Intergovernmental Affairs Court Improvement Program Director Stacy Lynch and Project Coordinator/Staff Assistant Elizabeth Whitt recently attended the Liberating Structures Immersion Workshop with Court Improvement Programs from other states. Liberating Structures rethink how people work together with an eye toward building trust and coordination. The collaborative workshop was organized by the Oregon Court Improvement Program and facilitated by the Capacity Building Center for the Courts (CBCC).
The purpose of the workshop was to teach participants how to utilize the liberating structures to facilitate meetings, trainings, projects, and more in a more collaborative, effective, and productive manner.
“Over the two days in the workshop, we learned not only many of the liberating structures, but we had the opportunity to role play the use of them,” said Whitt. “We were able to collaborate with a variety of individuals to come up with ideas for different ways to implement them. We were able to discuss certain challenges we all face, in particular the challenge of holding effective virtual meetings, and come up with creative solutions with liberating structures.”
Workshop objectives included such topics as identifying the components of a disastrous meeting and committing to not doing them; practicing TRIZ (“Theory of Inventive Problem Solving”) and setting the stage for a discussion on conventional meeting structures vs. Liberating Structures (LS); modeling how to string LS together to get work done; and unleashing a group’s creative potential and generating ideas as to how CIP teams might use Liberating Structures online in their own practice.
“When I returned, I immediately began implementing some of these liberating structures into our Zoom meetings,” said Lynch. “This workshop changed the way I thought about my approach to collaborative gatherings of all kinds. We were given resources and visuals to take back with us to assist in our practice.
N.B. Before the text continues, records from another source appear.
Simulation summary

At the PBEsol level, a neutral vacant Al site (Va_Al) in Al2RhLi in #225 (32-atom supercell, elemental reference states) shows an energy of formation of 2.19 eV.
According to PBEsol, a neutral Sn vacancy in SnGeO4 in Pmn21 (24-atom cell, from the pure elements) has an energy of formation of 11.63 eV.
According to PBEsol, a neutral vacant Li site (Va_Li) in SnPtMgLi in #216 (32-atom supercell, elemental reference states) has an energy of formation of 0.50 eV.
According to r²SCAN, a neutral Sn-on-Si antisite (site 2 of 2) in SnGeSi2O8 in Cmm2 (24-atom cell, from the pure elements) (remark: doubtful: it includes the strain energy of another functional's geometry) has an energy of formation of 3.23 eV.
According to PET-OMat-S (machine-learned potential), a neutral vacant Li site (Va_Li) in Hg3Li in #194 (24-atom supercell, Hg-rich conditions) has an energy of formation of 0.15 eV.
At the MACE-MPA-0 (machine-learned potential) level, a neutral P-on-As antisite in Al4P3As in Amm2 (under -1.2% of biaxial strain in the (001) plane, 32-atom cell, from the pure elements) shows an energy of formation of -0.41 eV.
At the LDA level, a neutral vacant Sc site (Va_Sc) in C15 Ni2Sc (24-atom supercell, Ni-rich conditions) (remark: doubtful: it includes the strain energy of another functional's geometry) shows an energy of formation of 0.75 eV.
At the PBEsol level, a neutral vacant As site (Va_As) in ordered LiFeP0.5As0.5 in #99 (24-atom supercell, elemental reference states) (remark: doubtful) shows an energy of formation of 3.29 eV.
At the PET-OMat-S (machine-learned potential) level, a neutral Mo-on-Se antisite (Mo_Se) (site 5 of 7) in ordered W0.75Mo0.25Se1.75Te0.25 in #156 (36-atom supercell, elemental reference states) (remark: doubtful: it includes the strain energy of another functional's geometry) shows an energy of formation of 4.49 eV.
According to PET-OMAD-S (machine-learned potential), a neutral Si-on-C antisite (Si_C) (next to 3 Nb and 1 Si) in NbSiC2 in #160 (28-atom supercell, elemental reference states) has an energy of formation of 1.95 eV.
According to revPBE, a neutral vacant N site (Va_N) (site 5 of 8) in V3Ga3N8 in #6 (28-atom supercell, elemental reference states) (remark: doubtful: it includes the strain energy of another functional's geometry) has an energy of formation of 1.71 eV.
At the vdW-DF-C09 level, a neutral vacant Zn site (Va_Zn) (site 3 of 3) in ordered Mg0.2Hg0.2Zn0.6S in #8 (30-atom supercell, elemental reference states) (remark: doubtful: it includes the strain energy of another functional's geometry) shows an energy of formation of 3.98 eV.
At the PBEsol level, the neutral Cu interstitial (Cu_i) in PbSi3C4 in #25 (32-atom supercell, elemental reference states) shows an energy of formation of 4.21 eV.
At the LDA level, neutral interstitial Ti (Ti_i) in TiTaSe4 in #187 (24-atom supercell, elemental reference states) (remark: doubtful: it includes the strain energy of another functional's geometry) shows an energy of formation of -2.92 eV.
According to r²SCAN, a neutral O vacancy (site 1 of 3) in ZrSn3O8 in Immm (24-atom cell, from the pure elements) has an energy of formation of 4.90 eV.
According to optB88-vdW, a neutral vacant Pb site (Va_Pb) in ordered PbS0.5Se0.5 in #166 (28-atom supercell, elemental reference states) (remark: doubtful) has an energy of formation of 2.81 eV.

And there is even a LS app for that!”
The Court Improvement Program is funded by a federal grant program provided under the auspices of the U.S. Department of Health and Human Services. The Tennessee Supreme Court received its initial Court Improvement Program grant in 1995. The CIP grant provides funding for Tennessee to assess the role, responsibilities and effectives of juvenile courts in carrying out state laws guiding child welfare proceedings and to implement improvements based on those assessments including: to provide for the safety, well-being, and timely permanence of children in foster care; to support engagement of families in child welfare cases; and to improve collaboration between the courts and the Department of Children’s Services around data collection and analysis, training, and around Child and Family Services and title IV-E Foster Care Eligibility Reviews.
The Court Improvement Program Multidisciplinary Task Force is a statewide multi-disciplinary group appointed by the Supreme Court to review and address issues of safety, permanency and well-being for children and families in the child welfare system.
“Originally, I wanted to participate in the workshop so that I could meet with CIP Directors from other States and discuss ways we in Tennessee could reinvigorate our multi-disciplinary task force,” said Lynch. “Coming together at this workshop, I was able to gain valuable insight I will use as we revamp our multi-disciplinary task force from across the country. I also learned techniques that I can immediately implement to make an impact.”